Sampling gets stuck with more than one core

Why using this following simple model:

with pm.Model() as linear_model:
    data_x = pm.Data('data_x', matrix_train)
    data_y = pm.Data('data_y', matrix_positive.flatten())
    
    beta = pm.Normal('beta', mu=0, sd=20, shape=nfeatures)
    sigma = pm.HalfNormal('sigma', sd=20)
    mu = pm.Deterministic("mu", pm.math.dot(data_x, beta))
    
    y_obs = pm.Normal('y', mu=mu, sd=sigma,
                       observed=data_y)

works with the following sampling:

trace = pm.sample(10000, tune=2000, cores=1)

But gets stuck with the following sampling:

trace = pm.sample(10000, tune=2000, cores=2)

Is this a known issue ? Seems to be related with multiprocessing. I’m using the master branch and MacOS.

Hi,
What do you mean by “gets stuck” exactly? Do you get an error message somewhere?

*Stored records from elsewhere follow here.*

Surrogate-model predictions

Task: estimate the surrogate r2SCAN+rVV10 result for a film of Nd(0001) [P63/mmc] on SiO2(101) [P41212] (remark: this method failed a lab check: work of separation).
Answer: work per unit area to separate the interface into two free surfaces 2.77 J/m²

Task: estimate the surrogate r2SCAN+rVV10 result for a film of MnTe(10-10) [P63/mmc] on BiSe2(10-1) [C2/m].
Answer: work per unit area to separate the interface into two free surfaces 0.86 J/m²

Task: estimate the surrogate r2SCAN+rVV10 result for a film of Ta2C(0001) [P-3m1] on YCu5(10-10) [P6/mmm].
Answer: work per unit area to separate the interface into two free surfaces 3.75 J/m²

Q: What does surrogate r2SCAN+rVV10 give for a film of Pt3Si(11-1) [C2/m] on Sn(100) [I41/amd]?
A: The work per unit area to separate the interface into two free surfaces is 2.46 J/m².

Task: estimate the surrogate r2SCAN+rVV10 result for Pnma SrRuO3(010) on I-42m Cu2ZnGeSe4(001) (remark: this method failed a lab check: work of separation).
Answer: work per unit area to separate the interface into two free surfaces 1.3 J/m²

Q: What does surrogate r2SCAN+rVV10 give for a film of NiTe2(0001) [P-3m1] on SmRh(110) [Pm-3m]?
A: The work per unit area to separate the interface into two free surfaces is 1.89 J/m².

Q: What does surrogate r2SCAN+rVV10 give for Pm-3m HoTl(100) on I4/m Zr5Te4(100)?
A: The work per unit area to separate the interface into two free surfaces is 1.64 J/m².

Task: estimate the surrogate r2SCAN+rVV10 result for a film of TaB(010) [Cmcm] on CaSc2O4(100) [Pnma] (remark: this method failed a lab check: work of separation).
Answer: work per unit area to separate the interface into two free surfaces 1.66 J/m²

Task: estimate the surrogate r2SCAN+rVV10 result for P21/c Pd7Se2(100) on F-43m GaP(110) (remark: this method failed a lab check: work of separation).
Answer: work per unit area to separate the interface into two free surfaces 1.84 J/m²

Task: estimate the surrogate r2SCAN+rVV10 result for Pnma Pd3B(001) on Fddd Sc2Se3(001) (remark: this method failed a lab check: work of separation).
Answer: work per unit area to separate the interface into two free surfaces 1.3 J/m²

Task: estimate the surrogate r2SCAN+rVV10 result for a film of NiSi(001) [Pnma] on NbB(010) [Cmcm].
Answer: work per unit area to separate the interface into two free surfaces 4.21 J/m²

Task: estimate the surrogate r2SCAN+rVV10 result for a film of Pt2B(0001) [P63/mmc] on GaSb(110) [F-43m] (remark: this method failed a lab check: work of separation).
Answer: work per unit area to separate the interface into two free surfaces 2.07 J/m²

Task: estimate the surrogate r2SCAN+rVV10 result for a film of Mo5Ge3(101) [I4/mcm] on ScAl3(111) [Pm-3m].
Answer: work per unit area to separate the interface into two free surfaces 3.12 J/m²

Task: estimate the surrogate r2SCAN+rVV10 result for Al(111) on NbO(110) (niobium monoxide structure) (remark: this method has passed no lab check, and failed one on pairs that react).
Answer: reversible work per unit area to separate the interface into two free surfaces 2.93 J/m²

Task: estimate the surrogate r2SCAN+rVV10 result for Cu3Au(111) on a Sn-terminated SrSnO3(010) (orthorhombic perovskite structure) substrate (remark: this method failed a lab check: a work of adhesion's change between two substrates).
Answer: reversible work per unit area to separate the interface into two free surfaces 1.46 J/m²

Task: estimate the surrogate r2SCAN+rVV10 result for a film of Sb2TeSe2(0001) [R3m] on HfO2(110) [Pca21].
Answer: work per unit area to separate the interface into two free surfaces 0.51 J/m²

Machine-learning estimates, not calculations

Formula; Method; Work of separation [J/m²]
hexagonal Hf2S (10-12) on top of tetragonal Ti5Se4 (110); ML-predicted r²SCAN+rVV10; 2.2
rock-salt LiF (100) on top of cubic CsPbBr3 (100); ML-predicted r²SCAN+rVV10; 0.3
These calculated values have been blurred a little, so none is exact

Compound; Symmetry; Case; Functional; Remark; Result
theta-Al2O3; C2/m; Hf_Al-Mg_Al pair; approximate HSE06; -; +1/0 ionization level above the VBM 0.27 eV
monoclinic ZrO2; -; single Si atom replacing Zr and one La atom in place of a host Zr atom side by side; approximate HSE06; the host may rearrange around La_Zr–Si_Zr(+1); +1/0 level below the conduction band minimum 4.38 eV
4H-SiC; -; Si on the C sublattice and the O_i defect side by side; approximate HSE06; -; transition level above valence band (0/-2) 3.16 eV
silicon; -; complex of a single Sn atom replacing Si and the Pt_Si substitutional defect at nearest-neighbour separation; approximate HSE06; -; 0/-1 level, VBM-referenced 1.09 eV
wurtzite AlN; -; Ge on the Al site paired with an O_N substitution; approximate HSE06; -; energy released by the reaction Ge_Al(+1) + O_N(+1) → Ge_Al–O_N(+2) -1.27 eV
2H-MoS2; P63/mmc; Nb_Mo substitutional defect as a nearest neighbour of a single S vacancy; approximate HSE06; -; binding energy (Fermi level at the valence band's top) 0.22 eV
rhombohedral YOF; -; interstitial N with charge -3; approximate r2SCAN; "In r2SCAN a form with the displaced host atom further from the guest, or the host further rearranged, lies up to 0.5 eV below the lowest compact form; In r2SCAN the search met a form with two or more host atoms on other elements' sites, 1.3 eV under the path's top"; migration enthalpy (within the (0 0 1) plane) 2.59 eV
bixbyite In2O3; -; Sn replacing an In atom next to a missing In atom; approximate HSE06; the host may rearrange around Sn_In–v_In(+1); E(+1/-2) − E_VBM 1.7 eV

Provenance: each value below was estimated by a machine-learned model emulating the named method, and none was calculated or measured. Some random noise has been added.

ML-estimated r2SCAN predicts the energy of segregation (dopant at the optimal interface site minus dopant in the semiconductor) for a single chlorine interstitial located at the Si(001)/amorphous Sc₀.₉Hf₀.₁O₁.₅₅ boundary (remark: an idealized interface; a learned potential made the glass) to be -6.81 eV.
Modelling interstitial chromium at the interface that Si(110) forms with Er₃Si₅ (AlB2 type with ordered vacancies) (remark: an idealized interface) with ML-estimated r2SCAN, one finds that the interfacial segregation energy is -2.5 eV.
The entry for Pt on Ga's site next to interstitial Co in zinc-blende GaAs (F-43m) records the ML-estimated HSE06 pair binding energy for neutral pair from neutral constituents (positive = bound) as 1.3 eV.
The predicted binding energy (positive if they attract) (between neutral defects) for the Mo_i–Li_B center in h-boron nitride (P63/mmc, No. 194), using ML-estimated HSE06, is 6.4 eV.
In the case of the Cu(111)/WSi₂(001) interface after the addition of nitrogen at a coverage of 0.33 ML (remark: not checked against measurements), the relaxed interfacial work of separation from ML-estimated r2SCAN is 2.3 J m⁻².
At the ML-estimated HSE06 level, the neutral-pair binding energy (positive when the pair is more stable than its separate neutral parts) for a pair of adjacent defects in 1L-MoS₂ comprising a single vanadium adatom and an extra niobium atom on the monolayer is 2.7 eV.
Next is S on a lattice site neighboring W on a lattice site in diamond cubic silicon, where ML-estimated HSE06 puts the binding energy E_b for neutral pair from neutral constituents (isolated defects minus complex) at about 1.9 eV.
Based on ML-estimated r2SCAN, the relaxed work of separation (cost per unit area of detaching the film, with the impurity on the more favourable face) for Nb(110) in contact with V₂C(111) across an interface containing sulfur impurities at 7.8e14 cm⁻² (remark: not checked against measurements) is estimated at 1.82 J m⁻².
With ML-estimated r²SCAN+rVV10, the relaxed film-substrate work of separation for an overlayer of In(101) on LiF(110) with carbon at 3/4 monolayer coverage at the buried interface (remark: this method failed a lab check: a work of adhesion's change between two substrates) is about 0.6 J m⁻².
For Al on Zn's site next to interstitial O in wurtzite ZnO (P63mc), we find the ML-estimated HSE06 E_b (positive = bound) for neutral defects to be 1.3 eV.
Based on ML-estimated r2SCAN, the segregation energy for magnesium occupying one Si site at an interface site in the alpha-FeSi₂ (tetragonal)/Si(001) stack (remark: an idealized interface) is estimated at about -3.7 eV.
For a system consisting of Be on Ti's site next to interstitial Ta in tetragonal SrTiO3 (I4/mcm), the ML-estimated HSE06 complex binding energy (isolated defects minus complex) for neutral pair from neutral constituents is about 8.2 eV.
For the Cu-P pair (Cu_{Sn}–P_{O}) in α-SnO, we find the ML-estimated HSE06 pairing energy for neutral pair from neutral constituents (energy released on pairing) to be 0.9 eV.
For a system consisting of In(101) on rock salt-type TaN(110) with a sheet density of 1.4e15 chlorine atoms per cm² between them (remark: not checked against measurements), the ML-estimated r2SCAN interfacial work of separation (both surfaces relaxed, impurity retained by the one that binds it more strongly) is 1.9 J m⁻².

Nothing, just stuck. I’m using it on a jupyter notebook. It’s very weird because I don’t have this issue with other models. However for this model I have around 5k samples, maybe memory issues with 2 cores ? But then it would thrown an error or something.

Looks like memory issue to me as well - sometimes pm.math.dot has weird memory issue - could you try doing tt.sum(data_x * beta[None, ...], axis=-1)

3 Likes

Yeah, looks like memory issue – I think I remember that when using multiple cores, the data need to be actually kind of copied to each core.
To verify this hypothesis, you can try diminishing the number of samples you give your models, to see if this runs.
This won’t fix the issue though, contrary to Junpeng’s suggestion. Hope this helps :vulcan_salute:

2 Likes

It was the tt.mul indeed, so it seems to be related with memory issues. Thanks a lot @AlexAndorra and @junpenglao !

1 Like